Gravitational memory effects in Chern-Simons modified gravity

TL;DR

This paper investigates gravitational memory effects within Chern-Simons modified gravity, finding that such effects are similar to general relativity unless the scalar couples directly to matter, and discusses the implications for asymptotic symmetries.

Contribution

It analyzes the nature of gravitational memory effects in Chern-Simons gravity and their relation to asymptotic symmetries, highlighting the absence of new detectable effects from the scalar field.

Findings

Memory effects are similar to GR when the scalar does not couple to matter.

Parity violation appears at higher orders in inverse luminosity radius.
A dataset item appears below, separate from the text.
Relaxed structures: NiMn

Films of NiMn with (10-10) faces were cut to different thicknesses. Each has the bulk's composition, and bare surfaces. Indices refer to the conventional cell of the ordered crystal (R-3m). On the cubic axes of the simpler crystal in which Mn and Ni aren't told apart, (10-10) is of the type {211}. The in-plane lattice was held at the bulk's, and all atoms relaxed.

Scalar field does not produce detectable new memory effects.

Abstract

The gravitational memory effects of Chern-Simons modified gravity are considered in the asymptotically flat spacetime. If the Chern-Simons scalar does not directly couple with the ordinary matter fields, there are also displacement, spin and center-of-mass memory effects as in general relativity. This is because the term of the action that violates the parity invariance is linear in the scalar field but quadratic in the curvature tensor. This results in the parity violation occuring at the higher orders in the inverse luminosity radius. The scalar field does not induce any new memory effects that can be detected by interferometers or pulsar timing arrays. The asymptotic symmetry is group is also the extended Bondi-Metzner-Sachs group. The constraints on the memory effects excited by the tensor modes are obtained.